Problem description:
Find each line in the records below that contains the word "volume", and copy it out.
Top of The records
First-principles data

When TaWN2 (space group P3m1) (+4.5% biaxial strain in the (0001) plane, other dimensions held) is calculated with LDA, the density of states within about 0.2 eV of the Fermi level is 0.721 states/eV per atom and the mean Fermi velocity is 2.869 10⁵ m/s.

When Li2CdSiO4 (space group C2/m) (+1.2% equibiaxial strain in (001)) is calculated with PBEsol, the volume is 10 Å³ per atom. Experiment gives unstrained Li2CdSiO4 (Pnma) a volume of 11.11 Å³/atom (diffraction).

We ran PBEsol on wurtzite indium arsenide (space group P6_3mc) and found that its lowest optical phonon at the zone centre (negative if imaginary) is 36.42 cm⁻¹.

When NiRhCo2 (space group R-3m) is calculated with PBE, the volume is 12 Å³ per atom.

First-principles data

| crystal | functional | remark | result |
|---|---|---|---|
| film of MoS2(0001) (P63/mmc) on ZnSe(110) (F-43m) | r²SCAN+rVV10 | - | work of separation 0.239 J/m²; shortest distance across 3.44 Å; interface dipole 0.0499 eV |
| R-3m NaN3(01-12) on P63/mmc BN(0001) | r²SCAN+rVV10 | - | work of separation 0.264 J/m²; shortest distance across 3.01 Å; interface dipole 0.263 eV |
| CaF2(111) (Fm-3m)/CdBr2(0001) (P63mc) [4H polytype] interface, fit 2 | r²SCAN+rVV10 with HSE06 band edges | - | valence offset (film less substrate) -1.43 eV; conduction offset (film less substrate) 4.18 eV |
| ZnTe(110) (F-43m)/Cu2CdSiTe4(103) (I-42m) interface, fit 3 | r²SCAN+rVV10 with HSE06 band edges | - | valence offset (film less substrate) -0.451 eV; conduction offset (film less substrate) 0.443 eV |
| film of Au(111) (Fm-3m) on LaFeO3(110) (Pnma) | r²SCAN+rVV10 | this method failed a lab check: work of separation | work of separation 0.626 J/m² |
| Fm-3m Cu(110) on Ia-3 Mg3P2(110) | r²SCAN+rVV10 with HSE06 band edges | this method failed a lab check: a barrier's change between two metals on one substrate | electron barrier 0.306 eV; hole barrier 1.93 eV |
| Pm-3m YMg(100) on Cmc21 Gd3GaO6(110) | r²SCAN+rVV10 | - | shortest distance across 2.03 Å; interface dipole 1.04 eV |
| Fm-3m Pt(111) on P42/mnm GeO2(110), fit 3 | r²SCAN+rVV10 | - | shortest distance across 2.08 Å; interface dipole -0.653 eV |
Bottom of The records
Result of the task:
When Li2CdSiO4 (space group C2/m) (+1.2% equibiaxial strain in (001)) is calculated with PBEsol, the volume is 10 Å³ per atom. Experiment gives unstrained Li2CdSiO4 (Pnma) a volume of 11.11 Å³/atom (diffraction).
When NiRhCo2 (space group R-3m) is calculated with PBE, the volume is 12 Å³ per atom.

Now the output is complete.